Repeat the records below exactly, beginning at the first line and finishing with the line that contains "c-zirconium dioxide; -;".
※
First-principles data

formula; space group; system; theory; computed band gap [eV]; measured
NbTiLaKO₆; F4̄3m; uniaxial [111] strain of -0.8%; GGA-PBEsol; 0.00; -
BiLiO₂; P4mm; -; r²SCAN; 1.77; -
Sc₂PbB₂Se₇; R32; -; HSE03; 2.53; -
Cu₃AgPt; R3m; ε_biax = +3.6% in the (112̄0) plane, all other strains zero; GGA-PBE; 0.00; -
ordered Mg₀.₅Zn₀.₅O; P3m1; +3.6% (0001) biaxial strain; GGA-PBEsol; 1.53; Mg0.5Zn0.5O (alloy): band gap = 4.5 eV (film)
TlCl (thallium(I) chloride); Cmcm; -; GW (G₀W₀@PBE); 3.50; TlCl (cubic, Pm-3m): band gap = 3.2 eV
ZrTi2SnTe8; C2/m; -2.25% uniaxial strain along [010], other dimensions held; PBE+D3(BJ); 0.00; -
AlGa₄InN₆; Cm; -; HSE06@PBE; 2.94; -
orthorhombic tridymite (silica); C222₁; -; HSE06@PBE; 7.34; SiO2 (phase not stated): band gap = 9.0 eV (indirect)
CsGeCl₃ (cesium germanium trichloride); R3m; -; GW (G₀W₀@PBE); 2.52; -
ordered Sn₀.₂₅Ge₀.₁₂₅Si₀.₆₂₅; Cm; -; PW91; 0.00; -
PbInNb₆; Pm3̄; ε_biax = +3% in the (001) plane, all other strains zero; GGA-PBEsol; 0.00; -
ordered PbS₀.₅Se₀.₅; P4/nmm; sheared by +0.75% between the [100] and [001] axes; DFT-LDA; 0.00; unstrained PbS0.5Se0.5 (alloy, Fm-3m): band gap = 0.33 eV (300 K)
Au₂MgSiS₄; Pmn2₁; -; PBE0; 3.49; -
ordered Zn₀.₇₅Cd₀.₂₅Te; P6₃mc; -; HSE06@PBE; 1.98; -
cubic scandium nitride; -; -; MS2; 0.27; band gap = 0.9 eV
GeY₂Sb₂Te₇; P3m1; -1.5% (0001) biaxial strain; rev-vdW-DF2; 0.56; -
WTiO₅; Pmn2₁; sheared by +2.25% between the [010] and [001] axes; r²SCAN; 1.18; -
AgZr2; I4/mmm; -; AM05; 0.00; -
ZrSiC₂; P6₃mc; -; HSE06@PBE; 1.35; -
Pb2CuHgO4; P4/mmm; -; PBEsol+U; 0.00; -
wurtzite aluminum phosphide; -; -; WC; 1.85; AlP (phase not stated): band gap = 2.45 eV (approximate)
Al₂ScYO₆; P3̄m1; +2.4% (101̄0) biaxial strain; GW (G₀W₀@PBE); 5.65; -
Rb₅PH₂; P4/mmm; -; PBE+D3; 0.38; -
SnTiS₂Se₂; P3m1; at the lattice parameters of HfSnS₂Se₂; GW (G₀W₀@PBE); 1.00; -
Bi₃AsSe₃; R3m; -; r²SCAN; 1.19; -
SrGeTi₂O₆; P4mm; -; HSE03; 2.15; -
In2AlAs3; Imm2; -; GGA-PBE; 0.31; -
c-zirconium dioxide; -; at 6 gigapascals; DFT-LDA; 3.32; ZrO2 (cubic fluorite, Fm-3m) at ambient pressure: band gap = 5.8 eV (indirect)
2H-gallium arsenide; -; +1.5% (0001) biaxial strain; HSE; 0.87; unstrained GaAs (F-43m): band gap = 1.43 eV (bulk)
NiV2O6; P-1; -; BLYP; 0.72; -
Cu₁₀ScSr; P6/mmm; at 8 gigapascals; PBE+SOC; 0.00; -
※
## [Exercise output]
First-principles data

formula; space group; system; theory; computed band gap [eV]; measured
NbTiLaKO₆; F4̄3m; uniaxial [111] strain of -0.8%; GGA-PBEsol; 0.00; -
BiLiO₂; P4mm; -; r²SCAN; 1.77; -
Sc₂PbB₂Se₇; R32; -; HSE03; 2.53; -
Cu₃AgPt; R3m; ε_biax = +3.6% in the (112̄0) plane, all other strains zero; GGA-PBE; 0.00; -
ordered Mg₀.₅Zn₀.₅O; P3m1; +3.6% (0001) biaxial strain; GGA-PBEsol; 1.53; Mg0.5Zn0.5O (alloy): band gap = 4.5 eV (film)
TlCl (thallium(I) chloride); Cmcm; -; GW (G₀W₀@PBE); 3.50; TlCl (cubic, Pm-3m): band gap = 3.2 eV
ZrTi2SnTe8; C2/m; -2.25% uniaxial strain along [010], other dimensions held; PBE+D3(BJ); 0.00; -
AlGa₄InN₆; Cm; -; HSE06@PBE; 2.94; -
orthorhombic tridymite (silica); C222₁; -; HSE06@PBE; 7.34; SiO2 (phase not stated): band gap = 9.0 eV (indirect)
CsGeCl₃ (cesium germanium trichloride); R3m; -; GW (G₀W₀@PBE); 2.52; -
ordered Sn₀.₂₅Ge₀.₁₂₅Si₀.₆₂₅; Cm; -; PW91; 0.00; -
PbInNb₆; Pm3̄; ε_biax = +3% in the (001) plane, all other strains zero; GGA-PBEsol; 0.00; -
ordered PbS₀.₅Se₀.₅; P4/nmm; sheared by +0.75% between the [100] and [001] axes; DFT-LDA; 0.00; unstrained PbS0.5Se0.5 (alloy, Fm-3m): band gap = 0.33 eV (300 K)
Au₂MgSiS₄; Pmn2₁; -; PBE0; 3.49; -
ordered Zn₀.₇₅Cd₀.₂₅Te; P6₃mc; -; HSE06@PBE; 1.98; -
cubic scandium nitride; -; -; MS2; 0.27; band gap = 0.9 eV
GeY₂Sb₂Te₇; P3m1; -1.5% (0001) biaxial strain; rev-vdW-DF2; 0.56; -
WTiO₅; Pmn2₁; sheared by +2.25% between the [010] and [001] axes; r²SCAN; 1.18; -
AgZr2; I4/mmm; -; AM05; 0.00; -
ZrSiC₂; P6₃mc; -; HSE06@PBE; 1.35; -
Pb2CuHgO4; P4/mmm; -; PBEsol+U; 0.00; -
wurtzite aluminum phosphide; -; -; WC; 1.85; AlP (phase not stated): band gap = 2.45 eV (approximate)
Al₂ScYO₆; P3̄m1; +2.4% (101̄0) biaxial strain; GW (G₀W₀@PBE); 5.65; -
Rb₅PH₂; P4/mmm; -; PBE+D3; 0.38; -
SnTiS₂Se₂; P3m1; at the lattice parameters of HfSnS₂Se₂; GW (G₀W₀@PBE); 1.00; -
Bi₃AsSe₃; R3m; -; r²SCAN; 1.19; -
SrGeTi₂O₆; P4mm; -; HSE03; 2.15; -
In2AlAs3; Imm2; -; GGA-PBE; 0.31; -
c-zirconium dioxide; -; at 6 gigapascals; DFT-LDA; 3.32; ZrO2 (cubic fluorite, Fm-3m) at ambient pressure: band gap = 5.8 eV (indirect)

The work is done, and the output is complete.